Muslim Brotherhood pressures Egyptian generals to give up power.
To them, naturally. I hope the Muslim Brotherhood plans on ruling as a secular party. As doubtful as that seems, the actual on-the-ground revolutionaries support the democratically elected MB president-elect. It's their country - their revolution - so let's hope MB ain't a theocratic wolf in secular sheep's clothing. For all our sakes.
Chants of "God is great" and "down with military rule" rang out and supporters spilled out into the streets to celebrate. Their headquarters sit across the road from the interior ministry, which once housed many Brotherhood members behind its high walls. Shafiq's team dismissed the Brotherhood's celebrations as premature and said their own tallies suggested that a win for their candidate was "beyond all doubt". Initial results contain a margin of error of about two percentage points and both sides can launch appeals against the conduct of the vote before official results are announced on Thursday. But by Monday evening it seemed increasingly likely that Morsi had done enough to become the first democratically elected president in Egypt's history.

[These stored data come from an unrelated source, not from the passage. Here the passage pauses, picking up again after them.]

First-principles data

[HSE] In4GaB2P7 (space group Imm2), using the In4GaB2As7 cell parameters: theoretical smallest direct gap = 1.017 eV
[rVV10] C2N2S3 (space group Pnma), under 2 GPa pressure: theoretical smallest direct gap = 2.194 eV
[evGW0@r²SCAN] BiNS2Cl6 (space group Immm): theoretical smallest direct gap = 2.903 eV
[HSE06+D3] cadmium telluride (space group R-3m): theoretical smallest direct gap = 1.302 eV, shear modulus (Hill average) = 11.89 GPa, Young's modulus (Hill average) = 29.98 GPa, elastic constant C11 = 59.02 GPa, elastic constant C12 = 23.74 GPa, elastic constant C13 = 7.43 GPa; vs lab value: CdTe (F-43m): band gap = 1.44 eV (298 K), shear modulus = 14.2 GPa; CdTe (cubic, F-43m): Young's modulus = 36.52 GPa
[HSEsol] SbCl3 (space group P-31m): theoretical smallest direct gap = 3.192 eV
[HSE06+D3] C20H28S4 (space group P-1): theoretical smallest direct gap = 2.294 eV, hole mass (harmonic mean over directions) = 1.658 m_e
[HSE06+D3(BJ)] C4H2N10O7 (space group Pc): theoretical smallest direct gap = 3.225 eV
[SCAN0] TlGaSSe (space group P63mc), uniaxial ε_[11-20] = +3.6%, ε⊥ = 0: theoretical smallest direct gap = 1.501 eV
[HSE] chromium diphosphide (space group P63/mmc): theoretical smallest direct gap = 0.817 eV, hole mass (harmonic mean over directions) = 0.555 m_e
[HSEsol] HfPtS3Te (space group P3m1), using the TiPtS3Te cell parameters: theoretical smallest direct gap = 1.437 eV
[r²SCAN] CuInSnTeSe3 (space group P1), uniaxial [010] strain of -2.4%: theoretical smallest direct gap = 0.531 eV
[RS-DDH] C4H6I2N2Zn (space group Cmcm), under 2 GPa pressure: theoretical smallest direct gap = 6.224 eV
[LDA+SOC] carbon ditelluride (space group P42/mnm), under 2 GPa pressure: theoretical smallest direct gap = 0.516 eV
[r²SCAN] chlorine (space group C2/m): theoretical smallest direct gap = 2.285 eV
[HSE06+D3(BJ)] C28H22O2S4 (space group P21/c), under 0.5 GPa pressure (remark: doubtful: the cell isn't fully relaxed): theoretical smallest direct gap = 1.927 eV, hole mass (harmonic mean over directions) = 1.349 m_e
[HSE06+D3(BJ)] zinc selenate (space group I41/a): theoretical smallest direct gap = 4.401 eV, median energy of the optical transitions = 11.39 eV
[HSE] B2PSb (space group Pmc21): theoretical smallest direct gap = 1.147 eV
[B3PW91] In3AlAs2Sb2 (space group P-4m2), uniaxial [100] strain of +3.6%: theoretical smallest direct gap = 0.594 eV
[HSE] chalcopyrite copper indium telluride, -1% (001) biaxial strain: theoretical smallest direct gap = 1.021 eV; vs lab value: unstrained CuInTe2 (chalcopyrite, I-42d): band gap = 0.95 eV (298 K)
[r²SCAN0] KAg3ZrSe2S2 (space group Cmm2), +3% equibiaxial strain in (001), other strain components zero: theoretical smallest direct gap = 3.829 eV
[GGA-PBEsol] wurtzite AlN (space group P63mc): theoretical smallest direct gap = 4.063 eV; vs lab value: band gap = 6.2 eV (2H, 300 K)
[MN12-SX] Hg5ZnS4TeSe (space group Pm) (remark: doubtful: the k-points may have missed a band edge, or a crossing of bands): theoretical smallest direct gap = 0.250 eV
[HSE06+D3(BJ)] cadmium metagermanate (space group R-3c): theoretical smallest direct gap = 2.813 eV
[LDA] Ba2Y2O4IBr (space group P4mm): theoretical smallest direct gap = 2.692 eV
[DD-r²SCANH] hexagonal cadmium selenide, +6.75% shear deformation between [0001] and [11-20]: theoretical smallest direct gap = 1.796 eV; vs lab value: unstrained CdSe (P63mc): band gap = 1.7 eV (300 K)
[DD-r²SCANH] Rb2NaCoH6 (space group P-3m1), +2.4% shear strain between [0001] and [1-100]: theoretical smallest direct gap = 6.431 eV, median energy of the optical transitions = 12.08 eV
[HSE] CaMgAl2O5 (space group Cm): theoretical smallest direct gap = 4.850 eV, median energy of the optical transitions = 12.30 eV
[LDA] Ga5P3As2 (space group C2) (remark: doubtful: the result may owe much to the strain of another method's geometry): theoretical smallest direct gap = 1.118 eV; vs lab value: GaP0.6As0.4 (alloy, F-43m): smallest direct gap = 2.16 eV (polycrystal, 1e+17 carriers per cm³, 300 K, electroreflectance)
[HSE06+D3] PF3 (space group Ama2), +1.5% biaxial strain in the (100) plane, other dimensions held: theoretical smallest direct gap = 7.525 eV, hole mass (harmonic mean over directions) = 4.809 m_e, energy relative to the unstrained cell = -0.621 meV/atom, mean in-plane stress, positive in tension = 0.216 GPa
[HSEsol] C3H6N8 (space group P-1), at 1.5 GPa: theoretical smallest direct gap = 5.232 eV
[HSE06+D3] selenium dioxide (space group Pmc21), +2% (010) biaxial strain: theoretical smallest direct gap = 5.317 eV, median energy of the optical transitions = 9.086 eV, energy relative to the unstrained cell = 2.197 meV/atom, mean in-plane stress, positive in tension = 1.407 GPa
[HSEsol] NaLiZnO2 (space group P3m1): theoretical smallest direct gap = 3.267 eV, hole mass (harmonic mean over directions) = 1.153 m_e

Revolutionaries expressed optimism that that the twists and turns of the past week would reanimate the struggle for change. "I'm not pessimistic at all," said Salma Said, a 26-year-old campaigner with the alternative media collective Mosireen. "I think the fight is going to be tougher, just like any game gets harder in the later levels, but what the revolutionaries really need to do now is unite.
"People are already making lists of urgent demands to put to the new president and which must be met within the next few months. Now we can stop being distracted by elections and get back to work on what's really needed: releasing military prisoners, retrying those convicted in military courts, implementing a minimum and maximum wage, and so on."
Said said the Brotherhood had consistently weakened the revolutionary front but a Morsi victory was preferable to a Shafiq one because it opened up new political space and allowed revolutionaries to move beyond rallies in Tahrir Square and engage with Egyptians in bigger and more creative ways.